Last week, Kuala Lumpur Mayor Datuk Nor Hisham Ahmad Dahlan mentioned a proposal to shorten the operating hours of entertainment centres in the city to 1am starting January. He went on to say that outlets catering for foreigners would be exempted from such rules and allowed to stay open until 5am.
“If nightclubs close earlier, people can sleep early and improve their health,” Nor Hisham said.
Then, Federal Territories Minister Khalid Samad, taking his cue from Nor Hisham, said City Hall would also review the operating hours of a few outlets that had been given special permission to stay open until 5am to cater for tourists but which had abused that privilege by allowing locals in.
Khalid took a different stance, suggesting that patrons of entertainment outlets should spend more time and money on their families rather than at entertainment outlets.
The reason that City Hall receives numerous complaints from the public about noise and other disturbances does not hold water because the police can be called in when the peace is disturbed, plain and simple.
Why should there be two sets of opening hours for tourists and locals and how will the entertainment outlet operators enforce them?
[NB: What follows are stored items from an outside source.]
Relaxed crystal structures

Zn3In2O6 (P1), relaxed in HSE06:
{"group": "P1", "cell": {"a": 5.816, "b": 6.727, "c": 14.361, "alpha": 83.21, "beta": 85.97, "gamma": 89.95}, "sites": [["Zn", "1a", 0, 0, 0], ["Zn", "1a", 0.0006, 0.5078, 0.0088], ["Zn", "1a", 0.2405, 0.3642, 0.5796], ["Zn", "1a", 0.2413, 0.8632, 0.5766], ["Zn", "1a", 0.299, 0.458, 0.1989], ["Zn", "1a", 0.3015, 0.9622, 0.1929], ["Zn", "1a", 0.4373, 0.6496, 0.4015], ["Zn", "1a", 0.4975, 0.7565, 0.0079], ["Zn", "1a", 0.7376, 0.6115, 0.5819], ["Zn", "1a", 0.7389, 0.1143, 0.5768], ["Zn", "1a", 0.8061, 0.2057, 0.1905], ["Zn", "1a", 0.939, 0.414, 0.4037], ["In", "1a", 0.37, 0.0571, 0.7878], ["In", "1a", 0.3666, 0.563, 0.7912], ["In", "1a", 0.4386, 0.1735, 0.3806], ["In", "1a", 0.4997, 0.2547, 0.0079], ["In", "1a", 0.7974, 0.7018, 0.1972], ["In", "1a", 0.8677, 0.8086, 0.7926], ["In", "1a", 0.8735, 0.3103, 0.7884], ["In", "1a", 0.9391, 0.9036, 0.3847], ["O", "1a", 0.0243, 0.0418, 0.8624], ["O", "1a", 0.0226, 0.5394, 0.8666], ["O", "1a", 0.2131, 0.8278, 0.7159], ["O", "1a", 0.2191, 0.3287, 0.7181], ["O", "1a", 0.2622, 0.4334, 0.3632], ["O", "1a", 0.2896, 0.9042, 0.3714], ["O", "1a", 0.3162, 0.9935, 0.0442], ["O", "1a", 0.3267, 0.5017, 0.041], ["O", "1a", 0.4112, 0.1264, 0.5352], ["O", "1a", 0.4153, 0.6212, 0.5421], ["O", "1a", 0.4518, 0.7098, 0.1982], ["O", "1a", 0.4694, 0.2028, 0.2166], ["O", "1a", 0.5211, 0.7932, 0.8661], ["O", "1a", 0.5253, 0.2894, 0.8625], ["O", "1a", 0.7142, 0.5787, 0.7199], ["O", "1a", 0.7154, 0.0771, 0.7161], ["O", "1a", 0.7647, 0.6515, 0.3593], ["O", "1a", 0.7877, 0.1774, 0.3733], ["O", "1a", 0.8262, 0.7501, 0.0426], ["O", "1a", 0.8361, 0.2385, 0.0424], ["O", "1a", 0.913, 0.3746, 0.5439], ["O", "1a", 0.9113, 0.87, 0.5361], ["O", "1a", 0.9675, 0.9558, 0.2249], ["O", "1a", 0.9732, 0.4457, 0.1944]]}

Sr2OTe (P4/nmm), relaxed in HSE06:
{"group": "P4/nmm", "origin": 2, "cell": {"a": 4.779, "c": 9.518}, "sites": [["Sr", "2a", 0.75, 0.25, 0], ["Sr", "2c", 0.25, 0.25, 0.3291], ["O", "2c", 0.25, 0.25, 0.0819], ["Te", "2c", 0.25, 0.25, 0.6908]]}

BiIrS (P213), relaxed in HSE06:
{"group": "P2_13", "cell": {"a": 6.147}, "sites": [["Bi", "4a", 0.3712, 0.3712, 0.3712], ["Ir", "4a", 0.0219, 0.0219, 0.0219], ["S", "4a", 0.6164, 0.6164, 0.6164]]}

Li5TiAs3 (C2/c), relaxed in HSE06:
{"group": "C2/c", "cell": {"a": 13.39, "b": 6.033, "c": 8.443, "beta": 108.36}, "sites": [["Li", "4e", 0, 0.2715, 0.25], ["Li", "8f", 0.1708, 0.2598, 0.097], ["Li", "8f", 0.171, 0.2407, 0.5743], ["Ti", "4e", 0, 0.7659, 0.25], ["As", "4a", 0, 0, 0], ["As", "8f", 0.1547, 0.4662, 0.8265]]}

Li5TiAs3 (P21/c), relaxed in HSE06:
{"group": "P2_1/c", "cell": {"a": 9.587, "b": 6.063, "c": 12.001, "beta": 108.17}, "sites": [["Ti", "4e", 0.179, 0.0027, 0.0442], ["As", "4e", -0.0005, 0.2183, 0.1153], ["As", "4e", 0.3249, 0.2398, 0.9636], ["As", "4e", 0.3261, 0.7723, 0.1996], ["Li", "4e", 0.1638, 0.5032, 0.0417], ["Li", "4e", 0.1659, -0.0093, 0.3006], ["Li", "4e", 0.1655, 0.4897, 0.2821], ["Li", "4e", 0.5138, 0.0168, 0.1286], ["Li", "4e", 0.5008, 0.5171, 0.1242]]}

Sc4SiN3 (P63/mmc), relaxed in HSE06:
{"group": "P6_3/mmc", "cell": {"a": 3.193, "c": 23.722}, "sites": [["Sc", "4e", 0, 0, 0.1598], ["Sc", "4f", "1/3", "2/3", 0.0533], ["Si", "2c", "1/3", "2/3", 0.25], ["N", "2a", 0, 0, 0], ["N", "4f", "1/3", "2/3", 0.6107]]}

Sc4SiN3 (C2/m), relaxed in HSE06:
{"group": "C2/m", "cell": {"a": 24.576, "b": 3.186, "c": 5.556, "beta": 103.77}, "sites": [["Si", "4i", -0.001, 0, 0.2182], ["Sc", "4i", 0.5878, 0, 0.0837], ["Sc", "4i", 0.0939, 0, 0.5883], ["Sc", "4i", 0.6972, 0, 0.5247], ["Sc", "4i", 0.1969, 0, 0.0311], ["N", "4i", 0.6393, 0, 0.8004], ["N", "4i", 0.1409, 0, 0.3021], ["N", "4i", 0.2501, 0, 0.7507]]}

Sc4SiN3 (P21/m), no spin, relaxed in HSE06:
{"group": "P2_1/m", "cell": {"a": 5.521, "b": 3.204, "c": 11.985, "beta": 98.68}, "sites": [["Sc", "2e", 0.1161, 0.25, 0.1057], ["Sc", "2e", 0.3797, 0.25, 0.8926], ["Sc", "2e", 0.6484, 0.25, 0.6868], ["Sc", "2e", 0.8581, 0.25, 0.3266], ["Si", "2e", 0.3008, 0.25, 0.4969], ["N", "2e", 0.0138, 0.25, 0.7764], ["N", "2e", 0.4917, 0.25, 0.22], ["N", "2e", 0.7515, 0.25, 0.9999]]}

Sr2OTe (P4/nmm), relaxed in HSE06:
{"group": "P4/nmm", "origin": 2, "cell": {"a": 4.678, "c": 11.475}, "sites": [["O", "2a", 0.75, 0.25, 0], ["Sr", "2c", 0.25, 0.25, 0.0574], ["Te", "2c", 0.25, 0.25, 0.3582], ["Sr", "2c", 0.25, 0.25, 0.6468]]}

While the justification given for this ruling may be noble, the people should be given the freedom to choose and the government should be careful not to turn Kuala Lumpur into a “nanny state”.
Furthermore, well-run entertainment outlets create a vibrant environment in the city for locals and tourists alike. On this matter, Malaysian Association of Tour and Travel Agents president Datuk Tan Kok Liang hit the nail on the head when he said, “The reasons given are frivolous but the repercussions could be great.”